**ACTIVITY:** List every university named in the page excerpt about John Warwick Montgomery, in order of appearance.

**PAGE EXCERPT:**
When Atheists Convert: The Renaissance Scholar Becomes a Christian Scholar

When Atheists Convert: The Renaissance Scholar Becomes a Christian Scholar August 14, 2023

John Warwick Montgomery is a renaissance scholar and a true renaissance man; having made a name for himself as a lawyer, professor, Lutheran theologian, and prolific author. Currently still practicing law, he is also both Distinguished Research Professor of Philosophy at Concordia University, Wisconsin, Emeritus Professor at University of Bedfordshire, England, the director of the International Academy of Apologetics, Evangelism & Human Rights in Strasbourg, France, and is the editor of the theological online journal Global Journal of Classical Theology.

In 1949, Montgomery was pursuing a degree in philosophy at Cornell University. Like most students of philosophy, Montgomery was skeptical of religious ideology and uninterested in the concept of God. It was a student of engineering rather than a philosopher or theologian that challenged his preconceptions. The engineering student, Herman John Eckelmann, was an upper classman who had chosen to stay in the freshman dorms, specifically for the purpose of challenging young intellectuals such as Montgomery.

**DATA EXTRACT:**

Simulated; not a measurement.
{"formula": "Sr3ZnGa", "space_group": "Cmcm", "property": "electric field gradients and quadrupole couplings", "method": {"name": "r²SCAN+rVV10", "program": "dft", "known_error": "In our tests on 74 crystals, 83 quadrupole couplings of various elements lay typically 10% from the measured ones, and within 25% four times in five, though small ones can be far off."}, "notes": ["The gradients are for atoms at rest. Vzz is the tensor's principal value of largest size. A coupling is the size of eQVzz/h, for the isotope's tabulated quadrupole moment Q (Stone, IAEA, INDC(NDS)-0833, 2021). A site's number counts its element's sites in the structure's order."], "caution": "Some of these results are doubtful; see the notes after them.", "structure": {"cell": {"a": 5.529, "b": 21.927, "c": 5.525}, "sites": [["Sr", "4c", 0, 0.0789, 0.25], ["Sr", "4c", 0, 0.2494, 0.25], ["Sr", "4c", 0, 0.4199, 0.25], ["Zn", "4c", 0, 0.6629, 0.25], ["Ga", "4c", 0, 0.839, 0.25]], "relaxed_in": "r²SCAN+rVV10", "starting_structure": "a calculated one from the Alexandria database"}, "values": {"sites": {"Sr1": {"Vzz_1e21_V_per_m2": -2.07, "asymmetry": 0.19, "isotope": "87Sr", "quadrupole_coupling_size_MHz": 15.2, "highest_NQR_line_MHz": 2.53}, "Sr2": {"Vzz_1e21_V_per_m2": 1.79, "asymmetry": 0.02, "isotope": "87Sr", "quadrupole_coupling_size_MHz": 13.2, "highest_NQR_line_MHz": 2.2}, "Sr3": {"Vzz_1e21_V_per_m2": 1.7, "asymmetry": 0.85, "isotope": "87Sr", "quadrupole_coupling_size_MHz": 12.5, "highest_NQR_line_MHz": 1.96}, "Zn": {"Vzz_1e21_V_per_m2": -0.37, "asymmetry": 0.1, "isotope": "67Zn", "quadrupole_coupling_size_MHz": 1.08, "highest_NQR_line_MHz": 0.324}, "Ga": {"Vzz_1e21_V_per_m2": 0.99, "asymmetry": 0.39, "Vzz_axis": "along b", "isotope": "69Ga", "quadrupole_coupling_size_MHz": 4.1, "highest_NQR_line_MHz": 2.1}}}, "ground_state": {"method": "r²SCAN+rVV10", "program": "dft", "energy_above_hull_meV_per_atom": 23, "magnetic_order": "none"}, "notes_on_the_results": {"notes": ["By Löwdin's projections, Ga's p orbital along the axis of Vzz holds 0.84 electrons, and the two across it 0.83 each on average. These counts move charge from anions to cations, so they compare only between sites with like neighbours, and to about 0.03 electron. In our tests an imbalance of under 0.2 electron followed the gradient poorly.", "At Sr1, Sr2, Sr3 and Zn, a coarser mesh of k-points may change the gradient by up to a quarter, or by 0.04 × 10²¹ V/m² where it is small.", "Where the asymmetry is near 1, Vzz's sign and axis say little."]}, "run_times": {"this_property": ["r²SCAN+rVV10 single point with electric field gradients, 2 runs (10 atoms): 21 s (512 k-points) and 32 s (1,200 k-points) on 16 vCPUs (AMD EPYC).", "r²SCAN+rVV10 single point (10 atoms, 270 k-points): 16 s on 16 vCPUs (AMD EPYC).", "Together these used 18 vCPU-minutes."]}}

**EXERCISE RESPONSE:** Concordia University, University of Bedfordshire, Cornell University